Takeaways from GigaOM’s Structure:Data 2012 Conference
Last week, I attended two days of sessions at GigaOM’s Structure:Data Conference in New York City where over 700 attendees came together to discuss the business and industry-transformative nature of Big Data, and the latest technologies and approaches to best manage it all.
What struck me this year is that the conversation has evolved from Big Data being an infrastructure-only issue to now the realization that the Big Data stack requires contribution from everyone from the bottom layer of the infrastructure up through the top application layer.
The following key themes emerged from the onsite discussions and will be the focus as the community continues to develop the Big Data stack:
1) It’s all about high performance computing and speeding up analytics as data volumes grow exponentially. The pain points for unstructured versus structured data are different. While unstructured data requires better visualization of the data, structured data requires more cleansing making filtering and grouping much more critical. One of the speakers referenced a quote from Clay Shirky that, “Information overload is not the problem. It’s filter failure.”
2) The line between personal and business behavior is blurring as analytics moves out of the IT realm and into the hands of business users, and as a result there is an expectation that delivery of data can be more easily consumed, such as through visualization capabilities and collaboration.
3) Real-time decision making through predictive analytics and machine learning is becoming essential with sensor data, digital exhaust and need to get ‘insight’ to consumer behavior.

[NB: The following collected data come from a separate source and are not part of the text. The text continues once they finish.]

DFT results

formula & symmetry & theory & ΔE$_{f}$ [eV per atom] \\
\hline
Cd$_{2}$(SeO$_{4}$)(OH)$_{2}$ & C2/c & r²SCAN & -1.10 \\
First-principles data

When a free-standing (100) film of 6 cation layers cut from antipolar orthorhombic (Pbca) ZrO2 (indexed on a 10.1 × 5.3 × 5.1 Å cell, with 2 × (O replaced by NH) on each face per 27 Å² cell) is calculated with r2SCAN+rVV10 (remark: not checked against measurements), the change from the bulk in the spacing between cation layers 1 and 2 (counted from the surface, mean of both faces) is -5.6 %, the change from the bulk in the spacing between cation layers 2 and 3 (counted from the surface, mean of both faces) is -0.3 % and the change from the bulk in the spacing between cation layers 3 and 4 (counted from the surface, mean of both faces) is -0.2 %.
We ran r2SCAN+rVV10 on an unsupported 5-cation-layer HfO2 (-111) slab cleaved from the monoclinic P21/c phase (+3% equibiaxial strain, adsorbate-free) (remark: this method missed its lab check) and found that its change from the bulk in the spacing between cation layers 1 and 2 (counted from the surface, mean of both faces) is 0.3 % and its change from the bulk in the spacing between cation layers 2 and 3 (counted from the surface, mean of both faces) is -0.1 %.
When a vacuum-separated Hf0.5Zr0.5O2 (101) slab containing 8 cation planes and constructed from the non-centrosymmetric orthorhombic structure (space group Pca2_1) (polar axis c, Hf and Zr in alternate planes, in-plane lattice relaxed, with areas as cut, with 1 × (OH⁻ added on the positive face and H⁺ added on the negative face) per 37 Å² cell) is calculated with r2SCAN+rVV10 (remark: not checked against measurements), the change from the bulk in the spacing between cation layers 1 and 2 (counted from the polarization's positive face) is -9.1 %, the change from the bulk in the spacing between cation layers 2 and 3 (counted from the polarization's positive face) is 1.4 %, the change from the bulk in the spacing between cation layers 3 and 4 (counted from the polarization's positive face) is 0.2 %, the change from the bulk in the spacing between cation layers 4 and 5 (counted from the polarization's positive face) is 1.8 %, the change from the bulk in the spacing between cation layers 5 and 6 (counted from the polarization's positive face) is -1.3 % and the change from the bulk in the spacing between cation layers 6 and 7 (counted from the polarization's positive face) is 6.1 %.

As such, there’s a realization that the Big Data market is fragmented, and there is plenty of opportunity to contribute to building the Big Data stack. Software packages and tools need to be built on top of Hadoop for example to increase enterprise adoption. Currently most of the available enterprise software is proprietary. Offering applications layered on top of Hadoop will spur the Big Data market leading to more open source contributions and additional opportunities for startups.
Syncsort has a lot to offer in the areas of performance, data integration, and processing – all critical components to the Big Data stack. We can deliver and run ETL over Hadoop without requiring a brand new development team and skill set. One of the speakers suggested that businesses should consider adopting Hadoop only if they are willing to dedicate a separate team. Syncsort’s offering eliminates this requirement for the enterprise. We can also efficiently move the data in and out of Hadoop which as John Webster points out in his CNET post continues to be an issue.
To reach the holy grail of Big Data management – the focus needs to be on building a top to bottom Big Data stack which will require different segments of the market to come together.